Procurement and inspection advice
-
Always specify the exact designation (UNS N06075 / EN 2.4630 or the supplier brand) plus required mechanical property values and heat treatment. Generic names invite mismatches.
-
Request full MTC (mill test certificate) showing chemical analysis and heat number traceability. Confirm Ti and C are within the envelope you expect.
-
If the part is safety-critical, require creep/rupture or stress-rupture data from the mill for the intended temperature/time point. Suppliers sometimes supply only room-temperature tensile data by default.
-
Beware low-MOQ online offers: many China marketplace listings show very low per-kg prices but lack certified heat treatment or traceability. Always verify factory capability and inspection records.
-
Specify surface finish and scaling limits if the application is a high-temperature oxidizing service — some fabricators recommend protective atmospheres or coating if cyclic oxidation is severe.
FAQs
1. What is Nimonic 75 mainly used for?
Sheet/plate and fabricated components in gas turbines, industrial furnaces and heat-treatment equipment where oxidation resistance and formability are priorities.
2. Is Nimonic 75 weldable?
Yes, when annealed, it is weldable with suitable nickel-based filler metals and qualified procedures. Post-weld anneal may be recommended for some applications.
3. What are the maximum continuous service temperatures?
Service ranges are typically up to ~600–700 °C for continuous service; brief excursions higher are possible depending on loading and environment.
4. Can it be heat-treated for additional strength?
Nimonic 75 is primarily solution-strengthened and frequently strengthened by cold work; it is not an age-hardenable alloy in the same way as some other Nimonic grades.
5. What is the chemical composition?
Ni balance; Cr 18–21%; Ti 0.2–0.6%; C 0.08–0.15%; Fe ≤5%; Si, Mn ≤1% each; Cu ≤0.5%. Confirm with MTC.
6. Is Nimonic 75 the same as Nimonic 80A?
No, 80A generally provides higher creep/strength at elevated temperatures; 75 favors formability and oxidation resistance. Choose based on required mechanical/cyclic life.
7. How should stock be specified for procurement?
State UNS/EN designation, product form, heat treatment condition, required mechanical properties, MTC level and any NDT requirement.
8. Typical density?
8.37 g/cm³ (≈ 8370 kg/m³). Useful for weight and cost conversions.

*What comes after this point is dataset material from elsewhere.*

DFT results

When a neutral iron-on-molybdenum antisite defect (8-fold site) in FeMo3V4 [P4/mmm] (32-atom cell) is calculated with optPBE-vdW, the D(E) averaged from about 0.4 eV below to about 0.4 eV above EF is 0.815 states/eV per atom, the DOS spin polarization near EF is 13.16 % and the largest atomic spin magnetic moment is 1.083 μB. When Co2PdNi [I-4m2] is calculated with DFT-r2SCAN, the D(E) averaged from about 0.4 eV below to about 0.4 eV above EF is 0.814 states/eV per atom, the DOS spin polarization near EF is -68.76 % and the largest atomic spin magnetic moment is 2.085 μB. We ran DFT (LDA) on NbWS3Te [Pmm2] and found that its D(E) averaged from about 0.4 eV below to about 0.4 eV above EF is 0.490 states/eV per atom. When beryllium on the aluminum site in Al2CuO4 [I41/amd] (1 in 8) is calculated with DFT-r2SCAN, the D(E) averaged from about 0.4 eV below to about 0.4 eV above EF is 0.333 states/eV per atom, the DOS spin polarization near EF is -93.37 %, the total spin magnetic moment of the cell is 5 μB and the largest atomic spin magnetic moment is 0.774 μB. We ran N12 on a neutral Ta interstitial in Ta2Nb2MoP5 [P-6m2] (30-atom cell) and found that its D(E) averaged from about 0.4 eV below to about 0.4 eV above EF is 0.394 states/eV per atom. We ran DFT-r2SCAN on Br substituting for S in UPS [P4/nmm] (25% Br) (remark: doubtful: the cell isn't fully relaxed) and found that its D(E) averaged from about 0.4 eV below to about 0.4 eV above EF is 0.731 states/eV per atom, its DOS spin polarization near EF is 78.03 %, its total spin magnetic moment of the cell is 10.74 μB and its largest atomic spin magnetic moment is 2.609 μB. We ran DFT-PBEsol on the neutral indium vacancy (8-fold site) in Au4In2Sb [P21/m] (28-atom cell) and found that its D(E) averaged from about 0.4 eV below to about 0.4 eV above EF is 0.384 states/eV per atom. We ran TASK on Ag3Pt3Te8 [R-3m] and found that its D(E) averaged from about 0.4 eV below to about 0.4 eV above EF is 0.457 states/eV per atom. We ran r2SCAN+SOC on lead on the indium site in Ag3In [P63/mmc] (1 in 6) and found that its D(E) averaged from about 0.4 eV below to about 0.4 eV above EF is 0.303 states/eV per atom. We ran DFT (LDA) on Al5CaRh [P4/mmm] and found that its D(E) averaged from about 0.4 eV below to about 0.4 eV above EF is 0.346 states/eV per atom. When ordered LaAu2Ga1.5Al0.5 [C222] is calculated with vdW-DF-cx, the D(E) averaged from about 0.4 eV below to about 0.4 eV above EF is 0.511 states/eV per atom. When aluminum on the zinc site (next to 12 Ni, 1 Zn and 3 Zr) in Ni8Zn3Zr [P3m1] (1 in 9) is calculated with r2SCAN+SOC, the D(E) averaged from about 0.4 eV below to about 0.4 eV above EF is 0.946 states/eV per atom. When a neutral scandium-on-iridium antisite defect in CuIrSc2 [P4/mmm] (32-atom cell) is calculated with r2SCAN+rVV10, the D(E) averaged from about 0.4 eV below to about 0.4 eV above EF is 0.632 states/eV per atom. When nickel on the silver site in Ag4LaZn [F-43m] (1 in 16) is calculated with DFT-HSE06, the D(E) averaged from about 0.4 eV below to about 0.4 eV above EF is 0.424 states/eV per atom. When tin on the manganese site (4-fold site) in LaMn7O12 [Im-3] (1 in 14) is calculated with DFT-HSE06, the D(E) averaged from about 0.4 eV below to about 0.4 eV above EF is 0.109 states/eV per atom, the DOS spin polarization near EF is 100 %, the total spin magnetic moment of the cell is 53 μB and the largest atomic spin magnetic moment is 3.742 μB. We ran HSE03+SOC on nitrogen on the oxygen site in La2MgNbO6 [R-3] (1 in 18) and found that its D(E) averaged from about 0.4 eV below to about 0.4 eV above EF is 0.118 states/eV per atom. When a neutral silicon-on-sulfur antisite defect in AuCu2S4Si [I-42m] (32-atom cell) is calculated with DFT-r2SCAN, the D(E) averaged from about 0.4 eV below to about 0.4 eV above EF is 0.410 states/eV per atom. When boron on the carbon site (site 2 of 2) in C3N4Nb7 [P-6m2] (11.1% B) is calculated with r2SCAN-L, the D(E) averaged from about 0.4 eV below to about 0.4 eV above EF is 0.514 states/eV per atom. We ran r2SCAN+D3(BJ) on germanium on the tantalum site (13-fold site) in SeTa2 [P4/nmm] (6.25% Ge) and found that its D(E) averaged from about 0.4 eV below to about 0.4 eV above EF is 0.459 states/eV per atom. When a neutral aluminum-on-silver antisite defect in AgAl3Ti2 [P3m1] (24-atom cell) is calculated with DFT-HSE06, the D(E) averaged from about 0.4 eV below to about 0.4 eV above EF is 0.457 states/eV per atom. When Pd5Sn [R32] is calculated with rMS-RPBEl, the D(E) averaged from about 0.4 eV below to about 0.4 eV above EF is 0.764 states/eV per atom. When Mn2Ni7Pt2 [C2/m] is calculated with v2-sregTM, the D(E) averaged from about 0.4 eV below to about 0.4 eV above EF is 0.967 states/eV per atom, the DOS spin polarization near EF is -37.93 % and the largest atomic spin magnetic moment is 3.473 μB. We ran r2SCAN+D3(BJ)-ATM on Zr substituting for Hf (site 2 of 3) in Hf3S4Te2 [P3m1] (1 in 12) and found that its D(E) averaged from about 0.4 eV below to about 0.4 eV above EF is 0.198 states/eV per atom. We ran DFT-r2SCAN on Ca3BiO6 [R-3] and found that its D(E) averaged from about 0.4 eV below to about 0.4 eV above EF is 0.999 states/eV per atom.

9. Can Nimonic 75 be cold-formed?
Yes — in annealed condition it forms well, but it work-hardens quickly; plan intermediate anneals for heavy forming.
10. Is it economical?
Relative to high-strength, age-hardenable superalloys, Nimonic 75 is cost-effective for oxidation-sensitive sheet/formed parts; however, it's a specialty nickel alloy so cost per kg remains significantly higher than steels. Market prices vary widely by region and certification.